GM 5.3L Oil Consumption Lawsuit Filed in Minnesota

Oil allegedly enters the combustion chambers of 5.3-Liter V8 Vortec 5300 engines.

Posted in News

— A GM 5.3L engine oil consumption lawsuit alleges numerous 2010-2013 General Motors trucks and SUVs suffer from defects that allow oil to enter the combustion chambers of the 5.3-Liter V8 Vortec 5300 engines.

The lawsuit says GM 5.3L oil consumption problems are caused by defective piston rings, PVC systems and "active fuel management" (AFM) systems that cause the spark plugs to wear out prematurely and the engines to experience all kinds of malfunctions.

According to the proposed class-action lawsuit, the following vehicles are affected by the oil consumption problems:

  • 2010-2013 Chevrolet Avalanche
  • 2010-2013 Chevrolet Express 1500
  • 2010-2013 Chevrolet Silverado 1500
  • 2010-2013 Chevrolet Suburban
  • 2010-2013 Chevrolet Tahoe
  • 2010-2013 Chevrolet Colorado
  • 2010-2013 GMC Yukon
  • 2010-2013 GMC Yukon XL
  • 2010-2013 GMC Sierra 1500
  • 2010-2013 GMC Savana 1500
  • 2010-2013 GMC Canyon

The plaintiff says all the defects were present when the trucks and SUVs were manufactured and can start causing owners problems without warning.

According to the lawsuit, it's so important to keep oil out of the combustion cylinders that manufacturers use valve guide seals and piston rings to keep the oil out.

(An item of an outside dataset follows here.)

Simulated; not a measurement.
{"formula": "Zr4SbAsP2", "space_group": "P-6m2", "property": "plasma frequency and Fermi velocity", "method": {"name": "r²SCAN", "program": "The DFT code and BoltzTraP2 26.3.1", "known_error": "In our tests on 28 metals, its plasma frequencies missed the measured ones by 13% in the median and were mostly too high, most of all in the magnets Fe and FeSn, at 1.7 and 2.6 times the measured."}, "notes": ["BoltzTraP2 interpolated the bands from 1736 irreducible k-points. The sums over the Fermi surface are at 300 K, without spin–orbit coupling. The plasma frequency is Drude's, unscreened. All electrons are taken to have one mean free path λ, which isn't calculated. Correlations that make electrons heavier are left out."], "structure": {"cell": {"a": 3.795, "c": 13.062}, "sites": [["Zr", "2g", 0, 0, 0.3661], ["Zr", "2h", "1/3", "2/3", 0.1517], ["Sb", "1a", 0, 0, 0], ["As", "1d", "1/3", "2/3", 0.5], ["P", "2i", "2/3", "1/3", 0.258]], "relaxed_in": "r²SCAN", "starting_structure": "a calculated one from the Open Quantum Materials Database"}, "values": {"plasma_frequency_eV": 2.52, "rms_fermi_velocity_1e5_m_per_s": 4.48, "resistivity_times_mean_free_path_1e-16_ohm_m2": 37.7, "lowest_plasma_frequency_eV": 1.83, "highest_plasma_frequency_eV": 2.8, "resistivity_times_mean_free_path_along_best_axis_1e-16_ohm_m2": 31.2, "resistivity_times_mean_free_path_along_worst_axis_1e-16_ohm_m2": 65.1}, "ground_state": {"method": "r²SCAN", "program": "dft", "energy_above_hull_meV_per_atom": 3, "magnetic_order": "none"}, "notes_on_the_results": {"notes": ["The plasma frequency is 2.80 eV in the ab plane and 1.83 along c, with a root mean square of 2.52. On their own k-mesh, these sums have 0.25 states per eV and atom at the Fermi level.", "The resistivity times λ is 31.2 × 10⁻¹⁶ Ω m² in the ab plane and 65.1 along c, with a harmonic mean of 37.7."]}, "run_times": {"this_property": ["r²SCAN single point with band energies, 2 runs (8 atoms, 363 k-points): 18 s (bands at 57 k-points) and 26 s (bands at 99 k-points) on 4 vCPUs (AMD EPYC).", "r²SCAN single point with band energies, 6 runs (8 atoms, 363 k-points): from 13 s (bands at 244 k-points) to 67 s (bands at 1,736 k-points) on 16 vCPUs (AMD EPYC), summing to 2.6 min.", "BoltzTraP2, band interpolation and Boltzmann transport, 5 runs (8 atoms, 7 bands): from 3 s (99 irreducible k-points) to 26 s (1,736 irreducible k-points) on 4 vCPUs (AMD EPYC), summing to 46 s.", "r²SCAN single point with band energies (8 atoms, 363 k-points, bands at 320 k-points): 15 s on 16 vCPUs (AMD EPYC).", "Together these used 52 vCPU-minutes."]}}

But if those seals fail, the loss of lubrication can destroy the 5.3L engine.

Drivers may experience a loss of power during acceleration, smoke from the exhaust and the vehicle may enter "safe mode." In that mode an engine may suddenly shut off or run badly until the problems can be fixed.

General Motors made changes in 2007 to its 5300 engines to improve performance, creating the Generation IV Vortec 5300 engines from 2007 through 2009.

The 2007 changes continued through at least 2013 with the introduction of new piston rings meant to increase horsepower. But the plaintiff says the changes result in oil being allowed to migrate into the combustion process where it is burned. A new PCV system also allegedly allows oil to be sucked through the intake and into the combustion chamber instead of acting to capture excess gas.

The plaintiffs claim whatever advantages the engines provide are outweighed by the vehicles using too much oil, something the automaker should have told consumers.

According to the complaint, GM must have known about oil consumption problems in the 5.3L engines because on September 28, 2010, the automaker issued technical service bulletin (TSB) 10-06-01-008A addressing engine oil consumption in its 2007-2008 models. Then on January 3, 2013, GM issued another bulletin (10-06-01-008G) concerning oil consumption problems in 2007-2011 models.

The plaintiff claims GM issued at least seven service bulletins from 2010-2013, all because of excessive oil consumption. However, without an official recall, GM wasn't required to contact owners and let them know about the service bulletins.

Based on what the plaintiff claims, the use of an "oil life monitoring system" lulls drivers into driving thousands of miles without knowing how low the engine oil levels really are. The system is used solely as a warning to let drivers know when to change the oil but allegedly does nothing to accurately let drivers know their engines are being ruined.

General Motors finally took action to fix oil consumption problems starting with 2014 models, but it was allegedly too late for all the consumers already affected by the problem.

The lawsuit alleges the automaker violated the Magnuson-Moss Warranty Act and the Minnesota Consumer Fraud and Deceptive Business Practices Act, committed fraud by concealment, negligence and breached express warranties.

The GM 5.3L oil consumption lawsuit was filed in the U.S. District Court, District of Minnesota - Bradley K. Zierke, et al, vs. General Motors LLC, General Motors Company, General Motors Holdings LLC and GM LLC.

The plaintiff is represented by Johnson//Becker.